How to reduce the risk of bike theft by layering-up your motorcycle security with bike covers, extra locks, chains and tracking
Mopeds, scooters and motorcycles account for 50% of stolen vehicles
Over very recent years, the UK (especially London) has seen a sharp ride in bike theft, with over 15,000 motorcycles, mopeds and scooters being stolen in London alone over a 12 month period. This accounts for over 50% of stolen vehicles in London, further compounded by figures showing that during a similar period, scooters were used in 14,000 crimes.
Make motorcycle and scooter security as visible as possible
Despite the statistics – motorcycle, moped and scooter owners remain generally complacent. Many neither have additional security or simply don’t use their security on every occasion that it would be wise to do so.
The key message is that the more visible the security, the less visible your scooter is to thieves – adding extra security makes it harder to steal. As rule, best practice is to use at least two extra layers of bike security. These measures particularly apply to scooter owners, who the statistics show are most at risk.
Research suggests that thieves are usually put off stealing motorcycles, scooters and mopeds where two further locks are used. This makes them less likely to be targeted owing to the time and effort involved, especially when you consider that a minimally secured scooter or moped can be stolen in less than a minute.
How to better secure your motorcycle
Whilst the Police continue to take steps to reduce motorcycle, moped and scooter theft, the biggest positive impact rests in the hands of motorbike owners.
- Park securely: Designated bike stands with installed ‘security loops’ are best. Failing that, don’t park a bike in isolated, quiet areas where they are an easy target. Choose a parking area with good lighting, plenty of people and working CCTV.
- Night security: a simple motorcycle cover is a deterrent, as is the use of ground anchors or securing a motorbike to something secure.
- Double lock it: Two or more additional locks are good – attached to difficult-to-remove parts of a motorbike i.e. disc locks, chain locks, clutch, throttle locks.

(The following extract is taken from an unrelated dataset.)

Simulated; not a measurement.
{"formula": "C8H8Br2N4O2Re", "space_group": "C2/c", "property": "electric field gradients and quadrupole couplings", "method": {"name": "r²SCAN+rVV10", "program": "dft", "known_error": "In our tests on 74 crystals, none a known magnet or with a U, 83 quadrupole couplings lay typically 10% from the measured ones, but small ones can be far off, and in four salts with nearly degenerate d orbitals Fe's Mössbauer splittings were mostly 1.6 to 3 times too large."}, "notes": ["The gradients are for atoms at rest. Vzz is the tensor's principal value of largest size. A coupling is the size of eQVzz/h, for the isotope's tabulated quadrupole moment Q (Stone, IAEA, INDC(NDS)-0833, 2021). A site's number counts its element's sites in the structure's order. The gradients are calculated with harder PAW data than usual, which can change the gradients at elements other than Re by about a tenth.", "Spin–orbit coupling is left out, which can move the gradients at and beside Re. In our tests it moved some heavy elements' by next to nothing, and Bi's in Bi₂Se₃ by over half.", "The gradients are those of the magnetic state, whose order, uneven filling of the orbitals or slight distortion can give a site a gradient or an asymmetry that the structure's symmetry forbids. Where it makes a site's atoms differ, the largest is given. An NQR line leaves out the hyperfine field of that order, which would split it.", "Our tests had no ²H, and no ¹⁴N in a molecule. Where water or a CH₃, NH₃ or NH₄ group turns, a measured coupling is an average, and can be far smaller.", "The remaining notes are on the crystal's structure and ground state.", "Without a U, the gap in r²SCAN+rVV10 of a compound with moments on an open d shell can be several times too narrow.", "The magnetic orders were compared without spin–orbit coupling, which is strong on Re, and can change which is lowest.", "r²SCAN+rVV10 can choose the wrong magnetic order, or give one to a crystal that really has none."], "caution": "Some of these results are doubtful; see the notes after them.", "structure": {"cell": {"a": 7.303, "b": 13.944, "c": 12.511, "beta": 88.79}, "sites": [["Re", "4e", 0, 0.1335, 0.25], ["C", "8f", 0.0912, 0.3357, 0.3663], ["C", "8f", 0.1281, 0.0296, 0.3126], ["C", "8f", 0.1753, 0.2604, 0.6439], ["C", "8f", 0.2326, 0.3803, 0.4156], ["O", "8f", 0.2, 0.0371, 0.8481], ["N", "8f", 0.1217, 0.1817, 0.5919], ["N", "8f", 0.1506, 0.2477, 0.3289], ["H", "8f", -0.0039, 0.172, 0.5602], ["H", "8f", 0.047, 0.36, 0.1443], ["H", "8f", 0.0876, 0.3212, 0.6591], ["H", "8f", 0.2425, 0.4498, 0.4529], ["Br", "8f", 0.2298, 0.1483, 0.0967]], "relaxed_in": "r²SCAN+rVV10", "starting_structure": "a measured one from the Crystallography Open Database"}, "values": {"sites": {"Re": {"Vzz_1e21_V_per_m2": 47.3, "asymmetry": 0.75, "Vzz_axis": "at 90° to its shortest bond (to C)", "isotope": "187Re", "quadrupole_coupling_size_MHz": 2219, "highest_NQR_line_MHz": 612}, "C1": {"Vzz_1e21_V_per_m2": -2.82, "asymmetry": 0.21}, "C2": {"Vzz_1e21_V_per_m2": -7.16, "asymmetry": 0.08}, "C3": {"Vzz_1e21_V_per_m2": -2.39, "asymmetry": 0.43}, "C4": {"Vzz_1e21_V_per_m2": -3.06, "asymmetry": 0.14}, "O": {"Vzz_1e21_V_per_m2": -0.52, "asymmetry": 0.94, "isotope": "17O", "quadrupole_coupling_size_MHz": 0.32, "highest_NQR_line_MHz": 0.086}, "N1": {"Vzz_1e21_V_per_m2": -3.87, "asymmetry": 0.3, "isotope": "14N", "quadrupole_coupling_size_MHz": 1.91, "highest_NQR_line_MHz": 1.58}, "N2": {"Vzz_1e21_V_per_m2": -3.95, "asymmetry": 0.71, "isotope": "14N", "quadrupole_coupling_size_MHz": 1.95, "highest_NQR_line_MHz": 1.81}, "H1": {"Vzz_1e21_V_per_m2": 3.25, "asymmetry": 0.14, "isotope": "2H", "quadrupole_coupling_size_MHz": 0.225, "highest_NQR_line_MHz": 0.176}, "H2": {"Vzz_1e21_V_per_m2": 2.83, "asymmetry": 0.09, "isotope": "2H", "quadrupole_coupling_size_MHz": 0.196, "highest_NQR_line_MHz": 0.151}, "H3": {"Vzz_1e21_V_per_m2": 2.8, "asymmetry": 0.1, "isotope": "2H", "quadrupole_coupling_size_MHz": 0.193, "highest_NQR_line_MHz": 0.15}, "H4": {"Vzz_1e21_V_per_m2": 2.8, "asymmetry": 0.11, "isotope": "2H", "quadrupole_coupling_size_MHz": 0.193, "highest_NQR_line_MHz": 0.15}, "Br": {"Vzz_1e21_V_per_m2": 30.5, "asymmetry": 0.7, "isotope": "79Br", "quadrupole_coupling_size_MHz": 228, "highest_NQR_line_MHz": 123}}}, "ground_state": {"method": "r²SCAN+rVV10", "program": "dft", "energy_above_hull_meV_per_atom": 230, "magnetic_order": "ferromagnetic", "kind_of_order_is_decided_in_this_method": false}, "notes_on_the_results": {"notes": ["By Löwdin's projections, Re's d orbitals hold 5.67 electrons, and dxy + dx²−y² − (dxz + dyz)/2 − dz² is +0.13, with z along the axis of Vzz. These counts move charge from anions to cations, so they compare only between sites with like neighbours, and to about 0.03 electron. A positive imbalance makes Vzz more positive, but uneven p orbitals, which aren't counted, often outweigh it.", "Where the asymmetry is near 1, Vzz's sign and axis say little.", "The remaining notes are on the crystal's structure and ground state.", "The magnetic order is undecided, since the lowest states are too close to rank with confidence. The spins lie 7.3 Å or more apart and hardly couple, so they would be paramagnetic at all but the lowest temperatures.", "The gap depends on the order: in r²SCAN+rVV10 and on the same k-points, another state, with opposed spins and no net moment, has a gap that is 0.09 eV wider."]}, "run_times": {"this_property": ["r²SCAN+rVV10 single point with electric field gradients (50 atoms, 80 k-points, spin-polarised, 800 eV cutoff): 2.2 min on 16 vCPUs (AMD EPYC).", "r²SCAN+rVV10 single point (50 atoms, 80 k-points, spin-polarised): 77 s on 16 vCPUs (AMD EPYC).", "Together these used 56 vCPU-minutes."]}}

- Audible alarms: Use bike theft alarms
- Marking and tracking: Invest in security marking and bike tracking – these enhanced security measures are becoming increasingly affordable and in respect of the costs of replacing a motorcycle, are a very good investment.
- Insurance: be aware that insurance companies are increasingly insisting on increased security measures, but may offer discounts if they are used.
Insights on motorcycle theft and security
Bill Taylor from BikeTrac, one of the leading motorcycle-specific tracking specialists, shares his insight into motorcycle theft and security. With over a decade of experience attending the scene of thefts and recoveries, Bill tells us why layering-up is an important consideration for every rider.
If you live and ride a motorcycle or scooter in the UK, you’re probably familiar with the term ‘layering-up’. But for once, we’re not talking about a base layer, a Gore-Tex jacket or a neck warmer, we’re talking about security.
In the wonderful world of motorcycling, there’s a plethora of bike security options available for riders. And while every rider has their own requirements, depending where, how or what they ride, one thing is common to all – bike theft. Most importantly, when it comes to protecting your bike and reducing your chances of being a victim, there is no such thing as too much protection, which is why you should never rely on just one piece of security.
Locks and chains are the obvious ‘go to’ of which there is no substitute – they’re a visual deterrent and for the opportunist thief, a reason to keep walking. But the organised gangs aren’t so easily perturbed, and so ‘tooled-up’ in the modern age with lithium-battery powered angle grinders, your chain and lock could just be a minor inconvenience.
Do your research, buy what you can afford, but please, always try to layer up
You’ve parked your bike up in the town center and walked off to the coffee shop……but think back to the covered bike you parked next to. What was it? You’re not sure and neither is the bike thief. But that same thief quickly scanned the parking bay to see the shiny red Ducati. Without thinking, that became the thief’s target, not the bike covered up. A worthy consideration in your ‘layering up’ armoury.
But what if that same thief was brazen enough to remove the cover before putting that angle grinder to good use on that lock and chain? The steering lock was on, but a sharp and forceful twist or kick of the bars soon broke that, so now they’re rolling it down the road, or loading it into their stolen van and it’s now looking even more likely that this bike has become another statistic.
Only there was a tracking device fitted. The text message has been delivered to the owner, then a phone call, and now the owner can see the bike’s location on a smartphone. The police have been informed and they and the tracking company are following its location live. The bike comes to a stop, the thief leaves it in an alleyway for several hours (a very common scenario to see if it had a tracking device fitted). It did, the Police arrive and the bike is back in safe hands.
In all of those scenarios, the owner had been prudent and bought security, but by layering up, the odds of not becoming a bike theft victim were far greater. Do your research, buy what you can afford, but please, always try to layer up.